- **Excerpt to read**

Table Talk Discussion: How To Talk to Your Kids About Their Digital Reputation

Find out how talking to your kids about shaping and managing their digital reputation may impact their ability to get into college.

Your child’s digital reputation is more important now than ever as it may affect their ability to hold a job, play on a team, and even get into college.

Here are a few important talking points to review with your preteen and teen as you discuss the impact their digital reputation can have on the rest of their lives.

Your Digital Reputation Starts Now

A “digital reputation” is the image you project and content you create online. It  is shaped by what  you post and the way you act online. It also includes what others post about you and all of the  information that can be found about you through search. It is your “personal brand” online, and may be the only impression someone has about you if they don’t know you personally.

In the current landscape of technology and social media, the digital footprint of your online life starts early, and, more importantly, stories, photos and other online information about you, can last forever.

It is never too early to start thinking about, and actively managing, your digital reputation, or your child’s,  as it will  shape how people perceive you, both online and offline, and can directly impact your personal life as well as your professional life. or in the case of children, their school and young social life.

Your Digital Reputation Can Get You Kicked Off a Team or Fired From a Job

Many preteens and teens think only their friends are reading the content they post on social media. They may be surprised to learn that their, teacher,  bosses, coaches and their friends parents are watching too.

A baseball player at Bloomsburg University learned that the hard way when he posted an offensive tweet about female Little League World Series pitcher Mo’ne Davis.

His coaches and the school noticed his tweet and dismissed the college sophomore from his team.

One tweet changed the course of this player’s entire collegiate experience. He later said, “An example that one stupid tweet can ruin someone’s life and I couldn’t be more sorry about my actions last night.”

Your Digital Reputation Can Impact Your Ability to Get Into College

Preteens and teens need to think about the wide audience that can see what they post online and remember that audience includes people they don’t know and may need to have a favorable impression of you in the future.

In some cases, college admissions professionals are researching applicants online and using what they find online to judge students and decide if they would be a good representation of the college.

According to a Kaplan study, 12% of college admission applicants were rejected because of what admissions counselors saw on social media. Imagine your child working hard to get the grades and scores to apply to great colleges only to be denied because of some errant posts or photos on their social media pages.

What Will Make Your Digital Reputation Look Bad

Colleges, businesses, and teams don’t want to form relationships with individuals who have a bad reputation online. A few ways to build a bad reputation include the following behaviors.

- **Exercise**
According to the discussion of kids' digital reputation, which university did the baseball player dismissed over a tweet attend?

- **Data excerpt**
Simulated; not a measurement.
{"formula": "RbNiInBr6", "space_group": "P312", "property": "relaxed structure and formation energy", "method": {"name": "r²SCAN+U+rVV10 (U = 2.4 eV on Ni)", "program": "dft", "known_error": "On oxides and halides with a U in our tests, it missed measured formation enthalpies by 0.03 eV per atom and volumes by 2% on average. Its competing phases and elements may have used any of our builds. Put on one zero, their energies agreed within 0.13 meV per atom in nine of ten, but about one magnetic run in fifty ended in another state."}, "notes": ["A learned potential took the relaxation's first steps, and DFT finished it. No distortion of lower symmetry was looked for, except any that an order of spins or orbitals brings, so the crystal may be unstable against one.", "The hull is built from a list of measured and predicted phases of these elements, in the same method. Most of those were relaxed by a learned potential and then loosely by DFT, which in a few left the potential's cell as it was.", "The energies of the metals with a U, and of O₂, F₂ and Cl₂, each have a shift that is fitted to measured formation enthalpies.", "The formation energy is relative to bcc Rb, Ni's fitted energy, fcc In and solid Br₂.", "Our list of phases has no other structure of this formula, so none was compared.", "In our tests on five chlorides and bromides, the gap in r²SCAN with a U was up to 1.5 eV too narrow.", "r²SCAN+U+rVV10 can choose the wrong magnetic order, or give one to a crystal that really has none."], "caution": "Some of these results are doubtful; see the notes after them.", "structure": {"cell": {"a": 6.743, "c": 7.622}, "sites": [["Rb", "1a", 0, 0, 0], ["Ni", "1d", "1/3", "2/3", 0.5], ["In", "1f", "2/3", "1/3", 0.5], ["Br", "6l", 0.0132, 0.3707, 0.697]], "relaxed_in": "r²SCAN+U+rVV10 (U = 2.4 eV on Ni)", "before_relaxation": {"source": "a calculated one from the Alexandria database", "space_group": "P312", "cell": {"a": 6.872, "c": 7.802}, "sites": [["Rb", "1a", 0, 0, 0], ["Ni", "1d", "1/3", "2/3", 0.5], ["In", "1f", "2/3", "1/3", 0.5], ["Br", "6l", 0.0172, 0.3793, 0.6931]]}}, "values": {"formation_energy_eV_per_atom": -1.095, "energy_above_hull_meV_per_atom": 39, "band_gap_eV": 2.89, "gap_is_direct": false, "least_direct_gap_eV": 3.12, "density_g_per_cm3": 4.09, "volume_Å3_per_atom": 33.34, "magnetic_order": "ferromagnetic", "kind_of_order_is_decided_in_this_method": false, "net_moment_μB_per_formula_unit": 2.0, "dimensions_of_bonding": 3, "is_polar": false, "nearest_neighbours_Å": {"Ni–Br": 2.57, "In–Br": 2.68, "Rb–Br": 3.37}, "neighbours": {"Rb": "6 Br at 3.37 Å [RbBr₆ octahedron, angles 78 to 103°]", "Ni": "6 Br at 2.57 Å [NiBr₆ octahedron, angles 87 to 95°]", "In": "6 Br at 2.68 Å [InBr₆ octahedron, angles 82 to 95°]", "Br": "1 Ni at 2.57 Å, 1 In at 2.68 Å (Ni–Br–In 96°) and 1 Rb at 3.37 Å"}, "shortest_distances_of_other_pairs_Å": {"Ni–In": 3.89}, "lowest_mixture_of_other_formulas": [{"formula": "Rb3In2Br9", "space_group": "P6_3/mmc", "share_of_atoms": 0.518, "formation_energy_eV_per_atom": -1.471, "structure_is_from": "Alexandria"}, {"formula": "NiBr2", "space_group": "R-3m", "share_of_atoms": 0.333, "formation_energy_eV_per_atom": -0.666, "structure_is_from": "the Materials Project"}, {"formula": "InBr3", "space_group": "C2/m", "share_of_atoms": 0.148, "formation_energy_eV_per_atom": -1.007, "structure_is_from": "the Materials Project"}], "energy_above_that_mixture_meV_per_atom": 39}, "notes_on_the_results": {"notes": ["Another state ties with parallel spins, which are shown by convention.", "The lowest orders that were compared lie within 1 meV per magnetic atom of each other, so in this method the crystal would order only below about 10 K, if at all, unless other pairs of spins couple more strongly.", "Through its 6 Br, Ni shares edges with 3 In. Through its 6 Br, In shares edges with 3 Ni. That count leaves out Rb.", "The magnetic order is undecided, since the lowest states are too close to rank with confidence.", "Occupations of the d shells' natural orbitals, out of 1 for each spin, with U = 2.4 eV on Ni: Ni, majority 1.00 × 5 and minority 1.00 × 3, 0.19 × 2.", "The band gap runs from the top of the valence bands at a point near k = (0, 0, 0.27) in the majority spin to the bottom of the conduction bands at a point near k = (0.67, −0.33, 0.25) in the other. The least direct gap within one spin lies at a point near k = (0.57, −0.14, 0.07). Here k is in the reciprocal axes of the conventional cell."]}, "run_times": {"relaxation_and_ground_state": ["The learned potential PET-OMat, first guess at the structure, which DFT may not use (9 atoms): 9 s on 4 vCPUs (AMD EPYC).", "r²SCAN+U+rVV10 single point, 5 runs (9 atoms): from 13 s (48 k-points, light settings) to 44 s (150 k-points, spin-polarised) on 4 vCPUs (Intel Xeon), summing to 1.8 min.", "r²SCAN+U+rVV10 single point, 5 runs (spin-polarised): from 11 s (18 atoms, 24 k-points, light settings) to 35 s (18 atoms, 90 k-points) on 16 vCPUs (Intel Xeon), summing to 94 s.", "r²SCAN+U+rVV10 relaxation (9 atoms, 48 k-points, spin-polarised, 6 steps): 9 s on 16 vCPUs (Intel Xeon).", "r²SCAN+U+rVV10 single point with band energies, 3 runs (9 atoms, 180 k-points, spin-polarised): from 11 s (bands at 7 k-points) to 18 s (bands at 41 k-points) on 16 vCPUs (Intel Xeon), summing to 47 s.", "Together these used 48 vCPU-minutes."]}}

- **Finished task**
Bloomsburg University